As you might have surmised by this point, a lot of this book is about “getting shit done” in the cities in which Klein has worked, but it also has “visionary” aspects, where he looks at concepts of how things will be evolving over time. One section that was particularly in line with the conference where I heard him speak looks at the his view on the future of cars:
Vehicles today are only in use approximately 5 percent of the time. The rest of the day, they take up valuable space that could be put toward other public uses. That's a big sacrifice we've made, and I think that the self-driving cars are part of our opportunity to fix it. As mobility evolves from a private luxury into a subscription service in the “internet of everything” world, vehicles (in urban areas, at least) can be active 95 percent of the time while serving multiple customers rather than sitting around unused 95 percent of the time. As a result, societies will not need anywhere near as many vehicles as we have today.

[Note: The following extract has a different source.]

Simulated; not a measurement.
{"formula": "Cu2TiTe3", "space_group": "C2/m", "property": "point defect", "of": {"defect": "interstitial Ti"}, "method": {"name": "r²SCAN supercell at one k-point, searched from several starting structures in PBEsol, corrected for its size, and set against HSE06's band edges", "program": "VASP 6.6.1, with our DFT code for the band edges and the permittivity, and pydefect 0.10.1 for the correction", "known_error": "This sort of defect wasn't checked systematically, but donors' levels deeper than 0.1 eV were 0.4 eV from measured ones on average, and anion vacancies' 0.6 eV; formation energies were 0.5 eV off for Schottky and Frenkel pairs, nearly all in halides, and a like calculation of neutral oxygen vacancies was 0.8 eV off; those tests had no host whose gap r²SCAN closes."}, "notes": ["Charges from +4 to 0 were calculated, in a supercell of 48 atoms whose images lie 10.8 Å apart. There, at one mean-value k-point, away from Γ, VASP relaxed 21 defect structures with PBEsol, and then, with r²SCAN, the best at each charge that the defect held. A relaxation stops, often at its first step in the second functional, once it is predicted to gain under 4 meV more in the first or 8 meV in the second, and that gain is counted. One that runs out of steps may have up to 50 meV left. The size correction (after Kumagai and Oba) uses a static permittivity of 14 to 35 by axis, from our DFT code's perturbation theory with r²SCAN. That functional gives this crystal next to no gap, so the permittivity is a rough one, from a coarse k-mesh that avoids the points of high symmetry.", "The remaining notes are on the crystal's structure and ground state.", "r²SCAN puts Cu's and Ag's filled d levels too high, so such a compound's gap is typically 0.6 to 1.1 eV too narrow, and can close."], "caution": "Some of these results are doubtful; see the notes after them.", "values": {"host_band_gap_eV": 0.4, "stable_charges": [2, 1, 0], "further_charges_may_be_stable": true, "transition_levels": [{"charges": "+2/+1", "above_valence_band_eV": 0.12, "below_conduction_band_eV": 0.27}, {"charges": "+1/0", "above_valence_band_eV": 0.26, "below_conduction_band_eV": 0.14}], "formation_energy_with_fermi_level_at_valence_band_top_eV": {"+3": 0.86, "+2": 0.68, "+1": 0.81, "0": 1.07}, "formation_energy_with_fermi_level_in_mid_gap_eV": 1.01, "growth_for_these_energies": {"favours_the_defect": "most", "chemical_potentials_from_elements_at_0_K_eV": {"Ti": -1.55}, "in_equilibrium_with": ["elemental Cu", "solid TiTe₂ from the Materials Project"]}, "opposite_growth": {"chemical_potentials_from_elements_at_0_K_eV": {"Ti": -2.51}, "in_equilibrium_with": ["elemental Te", "solid Cu₃TiTe₄ from OQMD"], "adds_to_formation_energy_eV": 0.96}, "unpaired_electrons": {"+2": 2, "+1": 3, "0": 4}}, "structure": {"cell": {"a": 19.987, "b": 4.003, "c": 7.179, "beta": 97.69}, "sites": [["Cu", "4i", 0.0456, 0, 0.1521], ["Cu", "4i", 0.2852, 0, 0.575], ["Ti", "4i", 0.3537, 0, 0.9393], ["Te", "4i", 0.0859, 0, 0.8317], ["Te", "4i", 0.2481, 0, 0.2117], ["Te", "4i", 0.4158, 0, 0.6369]], "relaxed_in": "r²SCAN", "starting_structure": "a measured one from the Crystallography Open Database"}, "ground_state": {"method": "r²SCAN", "program": "our DFT code", "energy_above_hull_meV_per_atom": 0, "magnetic_order": "none"}, "notes_on_the_results": {"notes": ["Aligned by the mean electrostatic potential, HSE06's valence-band top lies 0.25 eV below r²SCAN's, and its conduction-band bottom 0.11 eV above r²SCAN's, whose gap is 0.04 eV with the supercell's settings. Since its bands meet or nearly do, r²SCAN's edges needn't be the same states as HSE06's, so whatever rests on them is rough. Spin–orbit coupling is left out, and may narrow that gap by up to a few tenths of an eV. Unless it is said below, a deep level stays put while those edges move, so its depth changes by that edge's shift.", "At a charge of +2, with two unpaired electrons and 48% of the atoms' spin on one Ti, it has 6 Te at 2.80 to 2.89 Å and 2 Cu at 2.82 Å. At a charge of +1, with three unpaired electrons, it has 6 Te at 2.80 to 2.89 Å and 2 Cu at 2.82 Å. At a charge of 0, with four unpaired electrons and 61% of the atoms' spin on five Ti, it has 6 Te at 2.80 to 2.88 Å and 2 Cu at 2.82 Å.", "From its element at 0 K, whatever else that would form, it costs 1.55 eV less.", "Where Ti has a partly filled d or f shell, its levels are less sure, since r²SCAN misplaces such a shell. No run was made at a negative charge, since the search stops where PBEsol shows no level of the defect's own for more electrons, so such a state isn't ruled out. That near the valence-band top, and at so high a charge, (+2/+1) may not lie in the gap at all, given the error of the correction for the cell's size.", "With the Fermi level at the valence-band top, the formation energy is 2.03 eV at a charge of +4. By these runs that charge is never stable, and in a larger cell the defect may not keep it.", "At a charge of +3, where it isn't stable, the last carriers may be the band's own, which only so small a cell holds near the defect. The level (+2/+1) lies inside r²SCAN's own valence band, and would leave the gap if it moved with that edge to HSE06's. The charge +1 is stable by only 0.07 eV, which is within this method's error, so it may not be stable at all. Each charge's spin was chosen at a k-point that splits degenerate levels, and in PBEsol unless another came close there, so a higher one may be the true one. Only its likeliest places were calculated, so a lower one may have been missed. Only the nearest neighbours are listed, so longer bonds may be left out.", "The remaining notes are on the crystal's structure and ground state.", "Spin–orbit coupling takes the ground state's density of states at the Fermi level from 0.03 to 0.06 per eV per atom."]}, "run_times": {"this_property": ["Our DFT code, r²SCAN single point (12 atoms, 36 k-points): 7 s on 4 vCPUs (Intel Xeon 6975P-C).", "Our DFT code, HSE06 single point with band energies, 4 runs (12 atoms, 64 k-points): from 3.5 min (bands at 11 k-points) to 7.4 min (bands at 9 k-points) on 16 vCPUs, summing to 22 min.", "Our DFT code, HSE06 single point (12 atoms, 64 k-points): 2.6 min on 16 vCPUs (AMD EPYC).", "Our DFT code, r²SCAN single point with band energies (12 atoms, 80 k-points, bands at 4 k-points): 19 s on 4 vCPUs (AMD EPYC).", "Our DFT code, r²SCAN DFPT permittivity and Born charges with their ground state (12 atoms, 36 k-points): 3.2 min on 16 vCPUs (AMD EPYC).", "Our DFT code, r²SCAN DFPT Γ-point phonons with their ground state (12 atoms, 36 k-points): 15 min on 16 vCPUs (AMD EPYC).", "pydefect, finite-size charge corrections, 19 runs: 2 to 3 s each on 4 vCPUs, summing to 44 s.", "Its runs, timed or not, include those on the perfect crystal, and any on an element, but not those behind its hull of competing phases."]}}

As a life-long “city boy”, I, naturally enough, found the stories of “fighting city hall” popcorn-worthy, whether it was Klein as an outsider fighting the unfair regulations against food trucks in D.C., or trying to correct programs in Chicago that were “wracked by paranoia, which caused a series of gross inefficiencies” (which, for example, led to using winter-formulated asphalt pot-hole patching material year-round, which would last about 2 days when the temperatures were above freezing!). And, there's a lot of that sort of conflict narrated across the stories here.

While Start-up City is an engaging and informative read, it's ultimately a bit of a blur … succeeding as a memoir, but not so much in its attempts to be a “guide”. There is plenty of room here for the author to have bolstered the “business book” and “urban visionary” elements to be equal partners with the personal history narrative that's at the core of this … it's not that those aren't in it, but they feel like they're less integrated into a three-way whole that they might have been. Klein closes out the book in the “visionary” mode, and here's a bit from the Conclusion:
The future challenges and opportunities we face in cities are not just about the obvious – the advent of high-tech vehicles, apps, or even traditional transportation. How we configure our future neighborhoods and transportation systems will have profound impacts on climate change, on socioeconomic mobility, an on public health. The ground is shifting beneath us, and whether you're talking about energy or healthcare or climate, the landscape is evolving more quickly than we can even begin to anticipate. This is why our North Star cannot be about technology for the sake of technology alone. Instead, we must use the momentum of technological change as as force to help us create places that celebrate public life.
This has only been out a few weeks at this point, so it should certainly be available via the bigger brick-and-mortar book vendors, and the on-line big boys have it at nearly a third off of cover (and a very reasonable price for the e-book – although I wonder how much of the graphic presentation of this survives into the that format). I liked it – and certainly folks from Chicago and D.C. will be amused to see familiar places and get behind-the-scenes looks at local projects – but I think it falls a bit short from being all it could have been (or, perhaps, was envisioned to be).